You Are Your Own Economy

You Are Your Own Economy

By Giulietta Nardone

Most of us have been taught to believe the economy is something only experts can “fix.” Witness large segments of the US population wandering around in a funk, feeling frightened, feeling depressed, wondering how and when our president & the head of the treasury will rescue us.

I too used to believe I had no control over the economy.

Then it dawned on me that I am my own economy. That the economy isn’t out there, it’s inside of me. It’s how I feel about myself and the greatness I have to offer.

To make your own economy you need to look within yourself for the greatness you were put on the planet to share, the how-to knowledge that others crave. Once you can discover and release that greatness, you’ll have everything you need to make your own economy.

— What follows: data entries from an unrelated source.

Computed properties of Zr3TiV4Ge4 (I4mm)

Zr3TiV4Ge4 was derived from HfVGe (P4/nmm) by replacing 75% of the Hf by Zr in an ordered pattern, then replacing Hf by Ti.

Method
We optimised the atoms and lattice with plane-wave r2SCAN in our DFT code, keeping the symmetry. For comparison we relaxed it with PBEsol (our DFT code), the machine-learned potential PET-MAD-S 1.6 and SOGGA (VASP).

Computing times, on virtual CPUs of a shared AMD EPYC server
Method | k-points | One run
r2SCAN (our DFT code) | 7×7×7 | 1.8 min on 1 CPU
PBEsol (our DFT code) | 7×7×7 | 67 s on 1 CPU
SOGGA (VASP) | 7×7×7 | not given
r2SCAN+D3(BJ)-ATM (our DFT code) | 7×7×7 | 2.6 min on 2 CPUs
PET-MAD-S 1.6 | n/a | under 1 s on 1 CPU
One run is the wall time to compute the 12-atom cell from scratch, at fixed geometry with those k-points, plus any analysis of its bands, orbitals and charges, which differs between methods.

SOGGA is a GGA for solids, which keeps the gradient expansion to second order. The density of states is a broadened average over interpolated bands, and can be 20% or more from the value at the Fermi level itself.

Structure
{"space_group": "I4mm (No. 107)", "abc_angstrom": [5.207, 5.207, 14.534], "angles": [90, 90, 90], "sites": [["V", "8c", 0.2502, 0.2502, 0.2494], ["Ge", "4b", 0, 0.5, 0.1246], ["Ge", "2a", 0, 0, 0.3733], ["Ge", "2a", 0, 0, 0.8757], ["Zr", "4b", 0, 0.5, 0.4313], ["Zr", "2a", 0, 0, 0.5696], ["Ti", "2a", 0, 0, 0.0718]]}

Stability
At 0 K, r2SCAN finds no imaginary vibration at the zone centre, though PET-MAD-S 1.6 finds almost no stiffness against one strain.

Properties
Property | r2SCAN | PBEsol | PET-MAD-S 1.6 | SOGGA
Formation energy (eV/atom) | −0.710 | −0.698 | −0.706 | −0.731
Volume per atom (Å³) | 16.42 | 16.02 | 16.53 | 15.93
Bulk modulus (GPa) | n/a | 161 | n/a | n/a
Density of states within 0.4 eV of E_F (states/eV per atom) | 0.49 | 0.53 | n/a | 0.52
Shear modulus (GPa) | n/a | 69 | n/a | n/a
Debye temperature from elasticity (K) | n/a | 415 | n/a | n/a

It has no band gap in r2SCAN.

I liken finding your own economy to the journey Dorothy takes in the, “The Wizard of Oz.” Dorothy spends most of her “story” looking outside herself for ways to get home. She believes she is powerless, that only others hold the power to get her back to Kansas. She spends a lot of time hanging out with others who also feel powerless. Then towards the end of the movie when Dorothy thinks she’s missed the last way home, she asks, Glinda, the Good Witch of the North, to help her. Glinda says:

“You don’t need to be helped any longer. You’ve always had the power to go back to Kansas.”

“I have?” says Dorothy.

“Then why didn’t you tell her before?” demands the scarecrow.

“Because she wouldn’t have believed me. She had to learn it for herself.”

It’s the same with the economy. You have to learn for yourself that you’ve always had the power to make your own economy. You have to find your inner ruby business slippers and click them together three times.